A bill from April stated the fire department owed $87.68 by May 31 for 4,000 gallons of water. In the department’s transaction summary with the village, another charge of $64.63 was dated June 3 for 1,900 gallons of water. Fire Chief David Smith said while that might not seem like a lot of money, it will add up, and these are expenses the department did not factor into its budget.
He also believes the department simply should not have to pay for water it uses to serve the community.
“We shouldn’t be required to pay for something of an uncontrolled nature,” Smith said.
Smith also said if the fire department can’t come up with the money, it may shift the charges to village residents. Meaning if someone’s house or property was on fire, they could be hit with a bill for the water used to put the fire out.
“We budget $9,000 for utilities for the whole year,” he said. “Any additional cost we incur is going to be passed on to someone.”
It takes 3,800 gallons of water to fill the department’s fleet of trucks one time. The department has four fire trucks, including a tanker.
Gerald Howard, who is acting mayor of Frazeysburg since former mayor Gary Middlemus recently resigned, said he sympathizes with the fire department and believes it is wrong to charge them for water.
A sign is taped to the Frazeysburg fire station’s waterBuy Photo
A sign is taped to the Frazeysburg fire station’s water pump to remind firefighters to fill up the department’s trucks and tankers at a fire hydrant to avoid being billed by the village. (Photo: Shane Flanigan/Times Recorder)
“It’s not something the village wanted to do,” Howard said.
But the village has no choice, per the agreement with the USDA, he said.
“I was on that fire department for over 20 years, and I know they don’t have a lot of money,” Howard said. “I personally don’t feel that we should charge them for water.”
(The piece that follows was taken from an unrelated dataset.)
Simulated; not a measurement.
{"formula": "KCuTiSeS2", "space_group": "P2_1/m", "property": "orbital make-up of the electronic states", "method": {"name": "r²SCAN, with Löwdin's projections of the states", "program": "our DFT code", "known_error": "In our tests on 61 crystals, our DFT code and VASP agreed within 0.05 eV on a centre and 1 point on a share nine times in ten, but another choice of orbitals often changes a share by 10 to 60% of itself, and typically moves a centre by 0.1 eV, or by 0.3 for an early metal's d and 0.7 for a metal's p."}, "notes": ["Our DFT code projects the states on free atoms' orbitals, made orthogonal by Löwdin's method, and our own script averages over energy, so counts and shares are approximate.", "A shell's centre is the mean energy of the middle 80% of its filled states, over all its element's atoms, and its marks are the means around their 10% and 90% points. Its count includes its share of the bonds, so a formally empty shell has one too.", "Energies are from the Fermi level, and states are counted down to −12 eV, or −17 for K 3p, Ti 3d, Se 4p and S 3p. A shell may have gaps between its marks, so its centre is a mean and needn't be a level. Weight in a distant band can pull a mark far out, and the centre too.", "Densities of states are of both spins, and are converged to about 5%, except beside narrow peaks and in dips. Those at the Fermi level are averaged over about 0.1 eV, so beside a steep edge they take in its tail.", "The empty d shell of K isn't projected on, though those of Ca, Sr and Ba are. So the other atoms' figures take in part of that weight, and can read up to about a fifth higher than they would beside one of those three.", "The rest of the states lies in shells that aren't named, such as most elements' outer s, or in no orbital, as between the atoms. Most metals' empty p shells aren't projected on, so their neighbours' counts and shares take in part of that weight.", "These states are calculated without spin–orbit coupling, which would split Se 4p.", "The remaining notes are on the crystal's structure and ground state.", "r²SCAN puts Cu's and Ag's filled d levels too high, so such a compound's gap is typically 0.6 to 1.1 eV too narrow, and can close."], "structure": {"cell": {"a": 8.21, "b": 3.656, "c": 9.285, "beta": 112.53}, "sites": [["K", "2e", 0.2263, 0.25, 0.244], ["Cu", "2e", 0.0809, 0.25, 0.6044], ["Ti", "2e", 0.6831, 0.25, 0.1577], ["Se", "2e", 0.754, 0.25, 0.4468], ["S", "2e", 0.1222, 0.25, 0.858], ["S", "2e", 0.5334, 0.25, 0.8683]], "relaxed_in": "r²SCAN", "starting_structure": "a calculated one from the Open Quantum Materials Database"}, "values": {"filled_shells": {"K 3p": {"electrons_per_atom": 6.0, "centre_eV": -14.5, "lower_mark_eV": -14.7, "upper_mark_eV": -14.0}, "Cu 3d": {"electrons_per_atom": 9.7, "centre_eV": -2.88, "lower_mark_eV": -4.4, "upper_mark_eV": -1.4}, "Ti 3d": {"electrons_per_atom": 2.6, "centre_eV": -3.46, "lower_mark_eV": null, "upper_mark_eV": -1.2}, "Se 4p": {"electrons_per_atom": 4.8, "centre_eV": -3.47, "lower_mark_eV": -5.5, "upper_mark_eV": -1.0}, "S 3p": {"electrons_per_atom": 4.8, "centre_eV": -3.57, "lower_mark_eV": -5.2, "upper_mark_eV": -1.6}}, "states_at_the_fermi_level_per_eV_per_atom": 0.078, "mean_states_per_eV_per_atom_in_ranges_from_the_fermi_level": {"−1.5 to 0 eV": 0.39, "−0.3 to 0 eV": 0.089, "0 to 0.3 eV": 0.17, "0 to 1.5 eV": 0.67}, "shares_at_the_fermi_level_percent": {"Ti 3d": 60, "Se 4p": 17, "Cu 3d": 10, "S 3p": 7, "the rest": 6}, "states_at_the_fermi_level_per_eV_per_atom_of_its_element": {"Cu 3d": 0.048, "Ti 3d": 0.28, "Se 4p": 0.078, "S 3p": 0.017}}, "ground_state": {"method": "r²SCAN", "program": "our DFT code", "energy_above_hull_meV_per_atom": 1, "magnetic_order": "none"}, "notes_on_the_results": {"notes": ["Part of Ti 3d lies far down, among the s bands, which pull its lower mark down to −7.9 eV, so that isn't given as a value.", "Within 1.5 eV of the Fermi level the density of states, per eV and atom and averaged over about 0.1 eV, is highest (1.70) at +1.00 eV. It stays above half of that from +0.83 to +1.23 eV. Within 1.5 eV of the Fermi level it is lowest (0.005) at the upper end of that range."]}, "run_times": {"this_property": ["Our DFT code, r²SCAN single point with density of states (12 atoms, 200 k-points, 1,296-point k-mesh for the density of states): 1.8 min on 16 vCPUs (Intel Xeon)."]}}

The fire department covers 49 square miles, including the village of Frazeysburg, Jackson Township and Pike Township in Coshocton County. All three of those municipalities already have fire levies to support the department. There are two levies each in Jackson and Pike townships, which brings in $145,000 per year, and one levy in Frazeysburg, which brings in $64,000 per year.
In 2010, the fire department’s savings was depleted because the Frazeysburg fire levy renewal did not end up on the ballot, so the department was without those funds for an entire year, Smith said. As a result, the department essentially has no savings.
Under the Ohio Revised Code, water supply for certain services, including for extinguishing fires, must be free for those agencies. But that only applies to fire departments that are owned by their municipalities.
Since Frazeysburg Fire Department is not owned by the village, the village can charge the fire department for the water it uses to fill its trucks, according to the Ohio Attorney General’s Office.
The fire department is a combination of paid and volunteer. Smith gets paid, as do the firefighters required to be on call from 7 a.m. to 5 p.m. each day.
“We’re just frustrated,” Smith said.
There is a water pump in the department that firefighters use to fill their trucks. That water pump, called a slow pump, is attached to a village meter and the department can’t use it without being charged. The village suggested the firefighters fill trucks at a water hydrant to avoid being charged, because hydrants aren’t metered, Smith said.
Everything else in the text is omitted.